Momentum: A Memoir by Emily Brown

A memoir is always going to be a reflective piece but the extent of where it goes is up to its author: how much do you want to expose of your life and is it necessarily cathartic to do it?

I get a sense from reading this that Emily Brown is happy to share and that looking back and airing things she remembers, things that have shaped her, is a reconciliation with a past that was not always smooth or easily understood by her younger self. Hindsight, as they say, is a wonderful thing as is the context that reaching middle years can bring, with the life lived by the author providing a different viewpoint or an additional lens.

The funeral of a beloved uncle is the springboard that launches this narrative into the past. Brown explores her childhood and what is striking about her remembrances is the discord that she feels in her relationship with both her parents but primarily, her mother.

I felt all the way through the book that Brown was grasping for understanding of her parents and their relationship.
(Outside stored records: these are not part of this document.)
DFT results

According to r2SCAN, a Zn atom (bonded to 4 O; 3.18 Å from the defect) at interstitial H (charge -1; as H on metal; nearest metals Zn at 1.6 Å, Zn at 1.8 Å, In at 2.7 Å, Zn at 3.2 Å and Zn at 3.6 Å) in amorphous InGaZnO₄ quenched at 270 K/ps (remark: such values missed their lab check; a learned potential made the glass; the structure isn't a minimum in HSE06; usually not the lowest form at this charge) has a QCC C_Q for Zn-67 of 27.3 MHz and an asymmetry parameter η of the electric field gradient tensor of 0.47.

At the r2SCAN with semicore states level, a Zn atom (bonded to 5 O at 1.97 to 2.33 Å) in a-InGaZnO (In:Ga:Zn = 1:2:1) (defect-free, melt-quenched sample 3) (remark: such values missed their lab check; a learned potential made the glass) shows a QCC C_Q for Zn-67 of 24.3 MHz.

At the LAK on r2SCAN geometries level, a Zn atom (bonded to 4 O; 3.18 Å from the defect) at an O vacancy holding two H (charge +2; as one H on metal and a hydroxyl; the missing O was bonded to 3 In; nearest metals In at 2.0 Å, In at 2.3 Å, In at 2.6 Å, In at 2.9 Å and In at 3.3 Å) in a-InGaZnO (In:Ga:Zn = 5:1:6) (remark: such values missed their lab check; a learned potential made the glass) shows a QCC C_Q for Zn-67 of -10.2 MHz.

At the r2SCAN level, a Zn atom (bonded to 4 O; to 5 O without the defect; 3.29 Å from the defect) at interstitial H (charge -1; as a hydroxyl; nearest metals Ga at 2.4 Å, Ga at 2.6 Å, Zn at 2.6 Å, In at 2.7 Å and In at 2.8 Å) in a-InGaZnO (In:Ga:Zn = 5:1:3) (remark: such values missed their lab check; a learned potential made the glass; it may ionize in a larger cell; metals trap two of the electrons, and in HSE06 such forms are almost never as stable as charge +1; includes a lasting rearrangement of the glass) shows a QCC C_Q for Zn-67 of -15.0 MHz and an asymmetry parameter η of the electric field gradient tensor of 0.17.

At the HSE06 on r2SCAN geometries level, a Zn atom (bonded to 4 O at 1.90 to 2.06 Å) in In-Zn-O in the amorphous phase (In:Zn at. ratio 1:2) (defect-free, melt-quenched sample 1) (remark: such values missed their lab check; a learned potential made the glass; the sign means little, as η is near 1) shows a QCC C_Q for Zn-67 of -20.8 MHz.

According to r2SCAN, a Zn atom (bonded to 4 O; 2.85 Å from the defect) at an O vacancy (charge 0; the missing O was bonded to 1 In and 2 Zn; nearest metals In at 1.8 Å, Zn at 1.8 Å, Zn at 2.2 Å, Zn at 2.8 Å and In at 3.4 Å) in a-InGaZnO (In:Ga:Zn = 1:1:2) (remark: such values missed their lab check; a learned potential made the glass; the sign means little, as η is near 1) has a QCC C_Q for Zn-67 of 11.0 MHz and an asymmetry parameter η of the electric field gradient tensor of 0.97.

According to HSE06 on r2SCAN geometries, a Zn atom (bonded to 4 O; 3.85 Å from the defect) at interstitial H (charge -1; as H on metal; nearest metals In at 1.8 Å, Ga at 2.4 Å, Zn at 2.6 Å, Zn at 2.7 Å and Ga at 3.3 Å) in a-InGaZnO (In:Ga:Zn = 1:1:4) (remark: such values missed their lab check; a learned potential made the glass; usually not the lowest form at this charge) has a QCC C_Q for Zn-67 of -21.3 MHz.

At the r2SCAN level, a Zn atom (bonded to 4 O; 3.84 Å from the defect) at interstitial H (charge -1; as a hydroxyl; nearest metals Zn at 2.3 Å, Zn at 2.4 Å, Ga at 2.4 Å, Zn at 2.7 Å and Zn at 2.9 Å) in a-InGaZnO (In:Ga:Zn = 1:3:6) (remark: such values missed their lab check; a learned potential made the glass; metals trap two of the electrons, and in HSE06 such forms are almost never as stable as charge +1; the sign means little, as η is near 1) shows a QCC C_Q for Zn-67 of -28.4 MHz and an asymmetry parameter η of the electric field gradient tensor of 0.91.

At the HSE06 on r2SCAN geometries level, a Zn atom (bonded to 4 O; 3.37 Å from the defect) at an O vacancy holding one H (charge +1; as H on metal; the missing O was bonded to 3 In and 1 Zn; nearest metals Zn at 1.9 Å, In at 2.2 Å, In at 2.6 Å, In at 2.7 Å and Zn at 2.7 Å) in In-Zn-O in the amorphous phase (In:Zn at. ratio 1:1) (remark: such values missed their lab check; a learned potential made the glass) shows a QCC C_Q for Zn-67 of -29.4 MHz.

According to LAK on r2SCAN geometries, a Zn atom (neighbours O at 1.92, 2.00 and 2.06 Å; H at 1.63 Å; nearest metal Zn at 2.58 Å; 1.63 Å from the defect) at an O vacancy holding one H (charge +1; as H on metal; the missing O was bonded to 4 Zn; nearest metals Zn at 1.9 Å, Zn at 2.0 Å, Zn at 2.0 Å, Zn at 2.8 Å and Zn at 3.1 Å) in In-Zn-O in the amorphous phase (In:Zn at. ratio 1:5) (remark: such values missed their lab check; a learned potential made the glass) has a QCC C_Q for Zn-67 of 18.2 MHz and an asymmetry parameter η of the electric field gradient tensor of 0.32.

At the LAK on r2SCAN geometries level, a Zn atom (neighbours O at 2.00, 2.01 and 2.02 Å; H at 1.67 Å; nearest metal Zn at 2.80 Å; 1.67 Å from the defect) at interstitial H (charge -1; as H on metal; nearest metals Zn at 1.7 Å, Zn at 1.7 Å, Zn at 2.5 Å, Zn at 2.7 Å and Zn at 2.8 Å) in amorphous In-Zn oxide (In:Zn = 1:3) (remark: such values missed their lab check; a learned potential made the glass; usually not the lowest form at this charge) shows a QCC C_Q for Zn-67 of -16.2 MHz and an asymmetry parameter η of the electric field gradient tensor of 0.48.

At the HSE06 on r2SCAN geometries level, a Zn atom (bonded to 4 O; 3.89 Å from the defect) at an O vacancy holding one H (charge -1; as H on metal; the missing O was bonded to 3 In and 1 Ga; nearest metals Ga at 1.6 Å, In at 2.2 Å, In at 2.4 Å, In at 2.5 Å and Ga at 3.4 Å) in amorphous In-Ga-Zn oxide (In:Ga:Zn = 2:1:2) (remark: such values missed their lab check; a learned potential made the glass; it may ionize in a larger cell; metals trap two of the electrons, and in HSE06 such forms are almost never as stable as charge +1; includes a lasting rearrangement of the glass) shows a QCC C_Q for Zn-67 of 26.9 MHz.

At the HSE06 on r2SCAN geometries level, a Zn atom (bonded to 4 O; 3.87 Å from the defect) at interstitial H (charge -1; as a hydroxyl; nearest metals Ga at 2.4 Å, Ga at 2.4 Å, In at 2.6 Å, In at 2.6 Å and Ga at 3.0 Å) in amorphous In-Ga-Zn oxide (In:Ga:Zn = 1:3:2) (remark: such values missed their lab check; a learned potential made the glass; it may ionize in a larger cell; metals trap two of the electrons, and in HSE06 such forms are almost never as stable as charge +1) shows a QCC C_Q for Zn-67 of -23.8 MHz.

At the HSE06 on r2SCAN geometries level, a Zn atom (bonded to 3 O and 1 H; to 4 O without the defect; 1.66 Å from the defect) at an O vacancy holding one H (charge -1; as H on metal; the missing O was bonded to 2 Ga and 2 Zn; nearest metals Ga at 1.3 Å, Zn at 1.8 Å, Zn at 2.1 Å, Zn at 3.2 Å and Zn at 3.4 Å) in Ga-Zn-O in the amorphous phase (Ga:Zn at. ratio 1:1) (remark: such values missed their lab check; a learned potential made the glass; metals trap two of the electrons, and in HSE06 such forms are almost never as stable as charge +1) shows a QCC C_Q for Zn-67 of 25.6 MHz.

She talks of arguments which she was privy to and attempts to discover more about their conflicts and this runs throughout, this seeking out, this wanting to know. You can sense the distance she felt towards her parents in her descriptions of conversations and encounters with them in the book and her search for clarity reads like curiosity but also yearning.

Not having stability at home leads Brown to take different paths away from her family in a bid to find where she belongs. She ends up in San Francisco and her time here makes for interesting reading: a first hand account of joining a movement and how it operates. She is at the forefront of an organisation designed to change attitudes towards women and their roles. At this point, I felt like she had found a place but that it wasn’t always one of nurture and growth.

This is a good well-written memoir which relays Brown’s feelings about her upbringing and its shortfalls. It’s not a recount that leads you into despair or destitution but is rather a discussion, a musing, on a life that has worked out well. But what is clear is this is caused by the author’s resilience first and foremost, taking a route because she had to rather than choosing to.